Problem 1: From the text on enrichment activities, list the groups of people the North Star is said to have guided throughout the ages.
Problem 2:
Use the text on enrichment activities to answer these questions.
(a) Where should the slips of paper with the situations be put?
(b) How many stars make up the Big Dipper?
(c) In what did President Gordon B. Hinckley and his younger brother Sherm sleep under the stars?

** Text shown follows **

Enrichment Activities

You may use one or more of the following activities any time during the lesson or as a review, summary, or challenge.

  1. Write situations such as the following on slips of paper and put them in a container. Have each class member draw out a slip of paper and then take turns telling how they should respond to the situation. Remind the children that they can be a positive influence on others in many ways.

    1. You have a friend who often asks you to skip school and spend the day playing. How could you be a positive influence on your friend?

    2. You are staying the night at a friend’s house. Every night before getting into bed you kneel down and say your prayers, but you know your friend does not have that habit. What could you do when it is time to say your prayers?

    3. A group of your friends wants you to go to a movie with them. You know that your parents consider the movie to be inappropriate, but your friends beg you to go. How could you be a positive influence on your friends?

    4. You want to go to church on Sundays, but some friends want you to stay home and play soccer with them. How could you be a positive influence on your friends?

    5. You have a friend who wants you to go with her to help a widow who lives down the street. You would rather play. What should you do? Why?

    Ask the children to share experiences they have had or have observed when someone’s example has influenced others for good.

  2. Draw the following illustration of the Big Dipper, the Little Dipper, and the North Star on the chalkboard and explain that in the Northern Hemisphere (north of the equator) there is a star called the North Star. (Note: If you live in the Southern Hemisphere, please adapt the illustration to the Southern Cross.) It has been a guide to sailors, campers, and explorers throughout the ages. The direction north can always be located by means of this star. The North Star can be found by finding the Big Dipper, a group of seven stars shaped like a pan with a handle. If a line is drawn through the two pointer stars of the Big Dipper, the two farthest stars from the handle, the line points to the North Star. The North Star is also the last star in the handle of the Little Dipper.


    Tell the children about President Gordon B. Hinckley’s experience when he relied on the North Star for comfort and consistency.

    “After a day of good, hard labor, my younger brother Sherm and I would sleep out under the stars in the box of an old farm wagon. … We could identify some of the constellations and other stars. … [O]ur favorite was the North Star. Each night, like many generations of boys before us, we would trace the Big Dipper, down the handle and out past the cup, to find the North Star.

    “We came to know of the constancy of that star. As the earth turned, the others appeared to move through the night. But the North Star held its position in line with the axis of the earth. Because of those boyhood musings, the polar star came to mean something to me. I recognized it as a constant in the midst of change. It was something that could always be counted on, something that was dependable, an anchor in what otherwise appeared to me a moving and unstable firmament” (in Jeffrey R. Holland, “President Gordon B. Hinckley,” Ensign, June 1995, p. 5).

** End of Text shown **
** Supplied data follows **

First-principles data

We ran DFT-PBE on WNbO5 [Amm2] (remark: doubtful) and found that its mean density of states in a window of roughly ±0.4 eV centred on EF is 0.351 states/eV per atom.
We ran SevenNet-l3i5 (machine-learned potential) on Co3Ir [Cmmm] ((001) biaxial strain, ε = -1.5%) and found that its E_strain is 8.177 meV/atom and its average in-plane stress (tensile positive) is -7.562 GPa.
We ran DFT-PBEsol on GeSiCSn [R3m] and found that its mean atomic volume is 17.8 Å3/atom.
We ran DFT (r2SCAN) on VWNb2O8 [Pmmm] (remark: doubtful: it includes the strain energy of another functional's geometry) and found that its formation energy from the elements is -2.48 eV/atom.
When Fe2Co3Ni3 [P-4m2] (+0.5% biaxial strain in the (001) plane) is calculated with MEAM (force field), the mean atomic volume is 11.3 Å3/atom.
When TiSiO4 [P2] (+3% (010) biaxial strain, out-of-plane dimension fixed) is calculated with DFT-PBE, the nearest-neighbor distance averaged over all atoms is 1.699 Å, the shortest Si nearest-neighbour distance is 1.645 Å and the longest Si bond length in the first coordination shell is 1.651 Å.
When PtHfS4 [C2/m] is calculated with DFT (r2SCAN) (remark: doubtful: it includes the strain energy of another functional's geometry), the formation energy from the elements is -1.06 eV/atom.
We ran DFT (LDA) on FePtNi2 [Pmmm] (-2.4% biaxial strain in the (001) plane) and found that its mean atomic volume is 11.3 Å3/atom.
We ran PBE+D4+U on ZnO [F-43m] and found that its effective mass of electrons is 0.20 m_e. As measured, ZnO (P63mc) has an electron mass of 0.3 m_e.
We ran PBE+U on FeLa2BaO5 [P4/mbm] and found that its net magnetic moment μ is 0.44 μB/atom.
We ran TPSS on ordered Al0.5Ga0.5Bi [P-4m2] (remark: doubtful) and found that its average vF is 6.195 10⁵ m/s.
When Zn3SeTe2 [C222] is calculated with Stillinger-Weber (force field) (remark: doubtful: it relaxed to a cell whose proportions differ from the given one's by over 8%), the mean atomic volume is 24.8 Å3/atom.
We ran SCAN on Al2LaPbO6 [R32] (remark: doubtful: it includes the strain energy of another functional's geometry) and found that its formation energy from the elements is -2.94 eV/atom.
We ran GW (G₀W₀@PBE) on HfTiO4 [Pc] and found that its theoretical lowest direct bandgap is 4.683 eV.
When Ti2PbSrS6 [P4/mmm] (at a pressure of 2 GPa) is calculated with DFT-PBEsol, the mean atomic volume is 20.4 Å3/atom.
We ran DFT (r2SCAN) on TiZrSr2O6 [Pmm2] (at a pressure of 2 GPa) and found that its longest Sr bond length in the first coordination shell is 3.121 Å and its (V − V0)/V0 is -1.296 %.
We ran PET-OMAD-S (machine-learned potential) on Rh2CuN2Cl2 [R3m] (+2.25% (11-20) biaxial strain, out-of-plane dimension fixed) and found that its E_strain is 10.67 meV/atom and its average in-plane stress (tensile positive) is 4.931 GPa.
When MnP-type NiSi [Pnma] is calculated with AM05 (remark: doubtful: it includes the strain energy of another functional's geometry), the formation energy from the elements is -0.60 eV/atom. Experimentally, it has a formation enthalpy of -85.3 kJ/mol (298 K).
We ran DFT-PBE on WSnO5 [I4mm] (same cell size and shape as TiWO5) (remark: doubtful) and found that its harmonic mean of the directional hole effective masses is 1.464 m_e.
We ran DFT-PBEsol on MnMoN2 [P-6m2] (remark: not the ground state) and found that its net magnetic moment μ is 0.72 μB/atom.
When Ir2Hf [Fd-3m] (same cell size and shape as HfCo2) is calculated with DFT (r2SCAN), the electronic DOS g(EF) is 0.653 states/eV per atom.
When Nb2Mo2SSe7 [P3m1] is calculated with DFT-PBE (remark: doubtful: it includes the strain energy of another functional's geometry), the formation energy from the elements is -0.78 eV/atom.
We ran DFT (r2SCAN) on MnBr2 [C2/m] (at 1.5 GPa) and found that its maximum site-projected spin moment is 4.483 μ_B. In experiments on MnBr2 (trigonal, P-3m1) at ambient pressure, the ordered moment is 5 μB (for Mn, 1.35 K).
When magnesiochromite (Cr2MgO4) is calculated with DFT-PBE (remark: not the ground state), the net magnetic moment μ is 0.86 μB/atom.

** End of Supplied data **

Output 1: Sailors, campers, and explorers.

Output 2:
(a) They should be put in a container.
(b) The Big Dipper is made up of seven stars.
(c) They slept in the box of an old farm wagon.